Apple cider is everywhere this time of year—a mainstay of farmers markets and festivals. An adult version of the popular drink can also be ordered at the bar. This boozy cider is actually truest to the drink's earliest form, with roots dating back millennia.
Until relatively recent history, apples weren’t for eating. In fact, they were often too bitter to just munch on. Instead, for thousands of years, people would press them for the juice and leave it to ferment, letting it bubble away until it turned into boozy hard cider, according to the National Apple Museum.
Evidence of apple trees growing along the banks to the Nile River can be found dating back to about 1300 B.C., but there's no evidence that ancient Egyptians ever used them for cider. However, considering how much the Egyptians enjoyed beer (and that they were one of the first cultures to brew it), they did have some notion of the joys of fermenting alcoholic beverages.
What is clear about cider is that once the drink caught on, it spread fast. By the time the first Romans sailed to the British Isles in 55 B.C., the locals were drinking a cider-like drink made from apples, which their new visitors quickly fell in love with, the museum notes. Soon enough, cider spread throughout the Roman Empire and across Europe, becoming popular with people from the Germanic tribes to the Normans, whose conquest of England in the 9th century brought apple orchards and the very word “cider” into the English language.
Europe and the Mediterranean aren’t the only places with an abiding love for cider: the earliest colonists brought it with them to the Americas as well. While beer was more popular across the pond at the time, the first Europeans to settle in the colonies had a hard time growing grains and barley needed to brew it. However, apples grew easily in New England, making cider the perfect alternative, according to Mental Floss.

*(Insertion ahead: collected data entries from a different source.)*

ZnKAs [P6<sub>3</sub>/mmc], under uniaxial strain of +1% in the [0001] direction / GGA-PBEsol / average strain perpendicular to the loading direction -0.063 %
wurtzite zinc sulfide [P6<sub>3</sub>mc], under uniaxial strain of +1% in the [0001] direction / GGA-PBEsol / average strain perpendicular to the loading direction -0.238 %
wurtzite aluminum nitride, under uniaxial strain of -0.75% in the [11-20] direction / GGA-PBEsol / average strain perpendicular to the loading direction 0.189 %
otavite (CdCO3) [R-3c], -0.75% uniaxial strain along [0001] / GGA-PBEsol / average strain perpendicular to the loading direction 0.207 %
Cd<sub>2</sub>SSe [P-4m2], under uniaxial strain of +2% in the [001] direction / GGA-PBEsol / average strain perpendicular to the loading direction -0.832 %
GeSiC2 [P-4m2], +1% uniaxial strain along [001] / GGA-PBEsol / average strain perpendicular to the loading direction -0.254 %
rhombohedral aluminum carbide [R-3m], under uniaxial strain of +1.5% in the [0001] direction / GGA-PBEsol / average strain perpendicular to the loading direction -0.170 %
HfSiC<sub>2</sub> [P3m1], under uniaxial strain of -2.4% in the [1-100] direction / GGA-PBEsol / average strain perpendicular to the loading direction 0.748 %
hcp silver [P6<sub>3</sub>/mmc], under uniaxial strain of +3% in the [1-100] direction / GGA-PBEsol / average strain perpendicular to the loading direction -1.052 %
GaBAs2 [R3m], +3% uniaxial strain along [0001] / GGA-PBEsol / average strain perpendicular to the loading direction -0.576 %
NiAs-type CuSn, under uniaxial strain of +2% in the [0001] direction / GGA-PBEsol / average strain perpendicular to the loading direction -0.531 %
wurtzite boron phosphide, under uniaxial strain of +3% in the [0001] direction / GGA-PBEsol / average strain perpendicular to the loading direction -0.155 %
InScN<sub>2</sub> [R3m], under uniaxial strain of +2.25% in the [11-20] direction / GGA-PBEsol / average strain perpendicular to the loading direction -0.808 %
AlBPSb [P3m1], +0.8% uniaxial strain along [0001] / GGA-PBEsol / average strain perpendicular to the loading direction -0.112 %
hcp scandium, under uniaxial strain of -1.5% in the [0001] direction / GGA-PBEsol / average strain perpendicular to the loading direction 0.295 %
α-germanium telluride, under uniaxial strain of -1% in the [1-100] direction / r2SCAN meta-GGA / average strain perpendicular to the loading direction 0.384 %
Ge<sub>2</sub>SiC [P-4m2], under uniaxial strain of -1% in the [001] direction / r2SCAN meta-GGA / average strain perpendicular to the loading direction 0.263 %
ruthenium dioxide [P4<sub>2</sub>/mnm], under uniaxial strain of +2.25% in the [110] direction / GGA-PBEsol / average strain perpendicular to the loading direction -0.371 %
K2NiF4-type barium orthostannate, under uniaxial strain of -0.8% in the [001] direction / GGA-PBEsol / average strain perpendicular to the loading direction 0.239 %
B<sub>2</sub>NP [P-4m2], under uniaxial strain of -1% in the [001] direction / r2SCAN meta-GGA / average strain perpendicular to the loading direction 0.204 %
Ruddlesden-Popper strontium orthotitanate [I4/mmm], under uniaxial strain of -0.5% in the [001] direction / GGA-PBEsol / average strain perpendicular to the loading direction 0.133 %
ε-dititanium nitride [P4<sub>2</sub>/mnm], under uniaxial strain of +1.6% in the [110] direction / GGA-PBEsol / average strain perpendicular to the loading direction -0.300 %
silver aluminum sulfide [P3m1], under uniaxial strain of -0.75% in the [0001] direction / GGA-PBEsol / average strain perpendicular to the loading direction 0.241 %
tetragonal lanthanum dicarbide [I4/mmm], under uniaxial strain of -1% in the [110] direction / GGA-PBEsol / average strain perpendicular to the loading direction 0.171 %
stishovite (silica), under uniaxial strain of +2% in the [110] direction / GGA-PBEsol / average strain perpendicular to the loading direction -0.178 %
hexagonal molybdenum phosphide, under uniaxial strain of -0.5% in the [11-20] direction / GGA-PBEsol / average strain perpendicular to the loading direction 0.127 %
Sn<sub>2</sub>GeSi [P-4m2], under uniaxial strain of +1% in the [001] direction / r2SCAN meta-GGA / average strain perpendicular to the loading direction -0.288 %
gamma-titanium aluminide, under uniaxial strain of -1% in the [110] direction / GGA-PBEsol / average strain perpendicular to the loading direction 0.359 %
rhombohedral potassium niobate [R3m], under uniaxial strain of +0.5% in the [0001] direction / GGA-PBEsol / average strain perpendicular to the loading direction -0.106 %
ZnBeS<sub>2</sub> [P3m1], under uniaxial strain of +1% in the [0001] direction / GGA-PBEsol / average strain perpendicular to the loading direction -0.224 %
AlGaN<sub>2</sub> [R3m], under uniaxial strain of +1% in the [1-100] direction / GGA-PBEsol / average strain perpendicular to the loading direction -0.245 %
Al<sub>2</sub>GaP<sub>2</sub>Sb [P3m1], under uniaxial strain of +3% in the [0001] direction / GGA-PBEsol / average strain perpendicular to the loading direction -0.572 %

Because apples can grow easily by grafting branches onto existing apple trees, colonial New England quickly fell in love with cider. But it was a very different drink than the dark brown, syrupy-sweet drink found at the farmer’s market. This cider was boozy, making it safer to drink than much of the water available and full of nutrition to get them through the hard winters. According to Serious Eats’ Chris LeHault, there was even a less-alcoholic variation brewed for children called “applekin.” As for that famous apple farmer, Johnny Appleseed? The orchards he planted across the United States were originally intended for cider suppliers, not pie bakers.

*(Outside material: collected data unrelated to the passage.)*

| Crystal | Symmetry | System | Method | Remark | Result | expt. |
|---|---|---|---|---|---|---|
| SrTeO3 | P21/c | Ga substituting for Te, 1 in 8 | r2SCAN | - | total spin magnetic moment of the cell 1 μ_B; maximum atom-resolved spin moment 0.222 μ_B | - |
| hexagonal Ni3In | - | aluminum incorporated on the indium sublattice, on 1 of 6 sublattice sites | OFR2 | doubtful | total spin magnetic moment of the cell 3.493 μ_B | - |
| tetragonal AuAgIn4 | P4/mmm, No. 123 | cadmium incorporated on the silver sublattice, on 1 of 4 sublattice sites | SevenNet-0 (machine-learned potential) | - | energy of substitution 0.2 eV | - |
| silver nickelate | - | thin film exposing the (001) face, ca. 7 Å thick, in the ordered crystal's own setting | HSE06 | - | maximum atom-resolved spin moment 0.933 μ_B | - |
| tetragonal Mo2Pd3(110) surface | I4/mmm, No. 139 | thickness t = 7.7 Å | r2SCAN | - | electronic DOS in a window of about ±0.2 eV centered on the Fermi energy 0.869 states/eV per atom | - |
| PdAu2Sn6 | C2/m | (100) surface, 10.1 Å film | PBEsol | doubtful | electronic DOS in a window of about ±0.2 eV centered on the Fermi energy 0.540 states/eV per atom | - |
| In3Ga4PAs6 | P1 | neutral Ga-on-In antisite (next to 3 As and 1 P), 28-atom cell, from the pure elements | PBEsol | - | formation enthalpy -0.3 eV | - |
| La4YCu5 | P4/mmm | - | PET-OMat-S (machine-learned potential) | - | lowest Γ-point phonon frequency excluding acoustic modes (imaginary reported as negative) 30.78 1/cm | - |
| Ca5Si2Bi | Fmmm | neutral Bi-on-Ca antisite (9-fold site), 32-atom cell, from the pure elements | HSE06 | doubtful: it includes the strain energy of another functional's geometry | formation enthalpy 1.1 eV | - |
| monoclinic tin niobate(001) surface | C2/c, No. 15 | thickness t = 5.6 Å | HSE06 | doubtful: the cells may differ in a second way, such as a distortion that only some of them made, so their differences needn't come from the stated change | E_vac − E_CBM 3.5 eV | - |
| rhombohedral Ta3Co8Sn | R3m, No. 160 | - | PBEsol | - | atomic volume 12 A^3/atom | - |
| trigonal Ti3Mo2Si3C8 | P3m1, No. 156 | - | LDA | - | electronic DOS in a window of about ±0.4 eV centered on the Fermi energy 0.354 states/eV per atom | - |
| Ba2Y2LiCuSe6 | Pm | - | r2SCAN | - | atomic volume 28 A^3/atom | - |
| orthorhombic cadmium selenide | Pmmn, No. 59 | - | HSE06 | - | theoretical largest spacing between adjacent energy levels near the Fermi level 1.580 eV; theoretical HOMO-LUMO energy gap ΔEHL 1.580 eV | CdSe (hexagonal, P63mc): band gap = 1.75 eV |
| orthorhombic InGaTe5 | Cmc2_1, No. 36 | - | BEEF-vdW | doubtful: it includes the strain energy of another functional's geometry | mixing energy relative to Ga2Te5 and In2Te5 in the Cmc21 structure 3.618 meV atom⁻¹ | - |
| orthorhombic Cu2SiSe3 | Cmc2_1, No. 36 | - | HSE06 | - | theoretical direct gap Eg,dir 1.821 eV | - |
| monoclinic Cd4HgZn2S7 | Cm, No. 8 | phosphorus incorporated on the sulfur sublattice (site 3 of 7), on 1 of 21 sublattice sites | HSE06 | doubtful: it includes the strain energy of another functional's geometry | energy of substitution 3.0 eV | - |
| orthorhombic strontium hafnate | Cmcm, No. 63 | yttrium incorporated on the strontium sublattice (8-fold site), on 1 of 8 sublattice sites | r2SCAN | - | a 8.080 Å; b lattice parameter 8.174 Å; c-axis lattice parameter 8.228 Å; mean distance between the dopant and its 8 nearest neighbours 2.591 Å; atomic volume change ΔΩ/Ω0 -0.702 % | - |
| La2Sc2Sb2P | I4/mmm | (100) surface, 12.0 Å film | PBEsol | - | electronic DOS in a window of about ±0.2 eV centered on the Fermi energy 1.057 states/eV per atom | - |
| orthorhombic Ti5NbAl6 | Immm, No. 71 | - | HSE06 | - | theoretical bandgap energy 0.0 eV | - |
| tetragonal FeNiZn2(110) surface | P4/mmm, No. 123 | thickness t = 7.4 Å | vdW-DF2 | - | electronic DOS in a window of about ±0.2 eV centered on the Fermi energy 0.624 states/eV per atom; degree of spin polarisation around EF -34.81 %; maximum atom-resolved spin moment 2.441 μ_B | - |
| tetragonal La3Ni2N3P2 | I4/mmm, No. 139 | - | r2SCAN+rVV10 | - | heat of formation -1.4 eV per atom | - |
| CsRbMgCrH6 | P3m1 | - | r2SCAN | doubtful: two programs disagree under PBEsol | maximum atom-resolved spin moment 1.581 μ_B | - |
| monoclinic Cu8In3Sn | Cm, No. 8 | neutral missing copper atom (site 4 of 4), vs. pure elements, 36 atoms/cell | r2SCAN | - | formation enthalpy 0.8 eV | - |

Over the centuries though, cider’s popularity began to wane. Waves of immigration from Germany and eastern Europe over the years brought a deep love of beer and settled in the Midwest—a region much more friendly to growing grains and hops than the Atlantic coast. The biggest blow came in the form of Prohibition, which wiped out nearly all American cideries for decades, LeHault writes. But true to its deep roots, ciders are starting to make a comeback in bars around the country, making this hardy drink a serious survivor.